Likud begs the right-wing public not to “waste” its vote, while the Jewish Strength party maintains it will enter the Knesset next week.
By Batya Jerenberg, World Israel News
As next week’s elections draw ever closer, the Likud is trying to convince the public that that the furthest right-wing party, Otzma Yehudit (“Jewish Strength”) will not pass the electoral threshold, and that voting for it would prevent a victory for the Right.
A Likud statement last week said that “dozens” of internal party polls have shown that Jewish Strength will not receive the 3.5 percent of votes necessary to make it into the Knesset.
“At the end of the day, they’re not going to pass, and what will happen is what we had last time, with two to three seats thrown in the garbage,” a party source warned in a Jerusalem Post report pm Wednesday. “The right-wing bloc only needs two or three seats for a coalition without Liberman, and Otzma is taking them away.”
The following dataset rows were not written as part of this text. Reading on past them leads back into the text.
Task: estimate the DFT-r2SCAN result for cubic SiC in F4̄3m (in tension along [100], other stresses relaxed).
Answer: Young's modulus (at small strain) 350 GPa

Q: What does DFT-r2SCAN give for cubic Cu in Fm3̄m (in tension along [110], other stresses relaxed)?
A: The Young's modulus (at small strain) is 159 GPa.

Task: estimate the DFT-r2SCAN result for cubic MgO in Fm3̄m (in tension along [110], other stresses relaxed).
Answer: Young's modulus (at small strain) 337 GPa

Task: estimate the DFT-r2SCAN result for monoclinic Ga₂O₃ in C2/m (β-gallia-type structure, axes b < c < a, β = 104°, in compression along [100], other stresses relaxed).
Answer: Young's modulus (at small strain) 166 GPa

Q: What does DFT-PBEsol give for hexagonal Co in P6₃/mmc (in compression along [0001], other stresses relaxed)?
A: The Young's modulus (at small strain) is 414 GPa.

Q: What does DFT-r2SCAN give for orthorhombic TiSi₂ in Fddd (C54 structure, axes b < a < c, in tension along [010], other stresses relaxed)?
A: The Young's modulus (at small strain) is 322 GPa.

Q: What does DFT-r2SCAN give for hexagonal GaN in P6₃mc (wurtzite structure, in tension along [0001], other stresses relaxed)?
A: The Young's modulus (at small strain) is 360 GPa.

Task: estimate the DFT-r2SCAN result for NiSi in Pnma (MnP-type structure, axes b < a < c, in compression along [001], other stresses relaxed).
Answer: Young's modulus (at small strain) 152 GPa

Task: estimate the DFT-r2SCAN result for cubic Si in Fd3̄m (in tension along [221], other stresses relaxed).
Answer: Young's modulus (at small strain) 184 GPa

Q: What does DFT-r2SCAN give for hexagonal ZnO in P6₃mc (wurtzite structure, in tension along [2-1-10], other stresses relaxed)?
A: The Young's modulus (at small strain) is 120 GPa.

Q: What does DFT-r2SCAN give for rhombohedral LiTaO₃ in R3c (LiNbO3-type structure, in tension along [10-10], other stresses relaxed)?
A: The Young's modulus (at small strain) is 215 GPa.

Task: estimate the DFT-r2SCAN result for cubic GaP in F4̄3m (in tension along [110], other stresses relaxed).
Answer: Young's modulus (at small strain) 149 GPa

Q: What does DFT-r2SCAN give for cubic InP in F4̄3m (in tension along [210], other stresses relaxed)?
A: The Young's modulus (at small strain) is 77 GPa.

Q: What does DFT-r2SCAN give for Si3N4 in P63/m (β-Si3N4-type structure, in tension along [10-10], other stresses relaxed)?
A: The Young's modulus (at small strain) is 345 GPa.

Task: estimate the DFT-r2SCAN result for rhombohedral Al₂O₃ in R3̄c (corundum-type structure, in tension along [10-10], other stresses relaxed).
Answer: Young's modulus (at small strain) 433 GPa

Task: estimate the DFT-r2SCAN result for hexagonal MoP in P6̄m2 (WC-type structure, in tension along [2-1-10], other stresses relaxed).
Answer: Young's modulus (at small strain) 302 GPa

Q: What does DFT-r2SCAN give for cubic InAs in F4̄3m (in tension along [110], other stresses relaxed)?
A: The Young's modulus (at small strain) is 78 GPa.

Q: What does DFT-r2SCAN give for cubic W in Im3̄m (in compression along [111], other stresses relaxed)?
A: The Young's modulus (at small strain) is 408 GPa.

Q: What does DFT-r2SCAN give for LiNbO3 in R3c (LiNbO3-type structure, in compression along [10-10], other stresses relaxed)?
A: The Young's modulus (at small strain) is 176 GPa.

Task: estimate the DFT-r2SCAN result for C in Fd-3m (in tension along [221], other stresses relaxed).
Answer: Young's modulus (at small strain) 1217 GPa

Task: estimate the DFT-r2SCAN result for TaN in P-6m2 (WC-type structure, in compression along [10-10], other stresses relaxed).
Answer: Young's modulus (at small strain) 595 GPa

Task: estimate the DFT-r2SCAN result for RuAl in Pm-3m (in tension along [111], other stresses relaxed).
Answer: Young's modulus (at small strain) 335 GPa

Q: What does DFT-r2SCAN give for cubic CoSi₂ in Fm3̄m (fluorite-type structure, in compression along [110], other stresses relaxed)?
A: The Young's modulus (at small strain) is 219 GPa.

Task: estimate the DFT-r2SCAN result for tetragonal MoSi₂ in I4/mmm (C11b structure, in tension along [110], other stresses relaxed).
Answer: Young's modulus (at small strain) 450 GPa

Task: estimate the DFT-r2SCAN result for rhombohedral GeTe in R3m (polar rhombohedral structure, in tension along [10-10], other stresses relaxed).
Answer: Young's modulus (at small strain) 65 GPa

Q: What does DFT-r2SCAN give for cubic BAs in F4̄3m (in tension along [100], other stresses relaxed)?
A: The Young's modulus (at small strain) is 263 GPa.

In contrast, Jewish Strength party leader Itamar Ben-Gvir has radiated confidence in his most recent media interviews.
“In a survey put on Netanyahu’s desk yesterday, Otzma Yehudit got 4.5 mandates,” he told Kan Reshet Bet on Thursday.
“I was sure that Netanyahu would come out with a declaration that Ben-Gvir was good for the [right-wing] bloc, but it could be that there are people in his party that have abandoned the decision to form a right-wing government.”
He pointed out that in the past, the prime minister has brought left-wing politicians such as Tzippi Livni and Ehud Barak into his coalition, but said that he would be loyal to Netanyahu and his own right-wing principles.
According to an Israel Hayom report Wednesday, sources close to Ben-Gvir say that although the prime minister knows that the surveys are now showing that their party will pass the threshold, “the fear is that Netanyahu has despaired of forming a right-wing government. But we haven’t despaired.”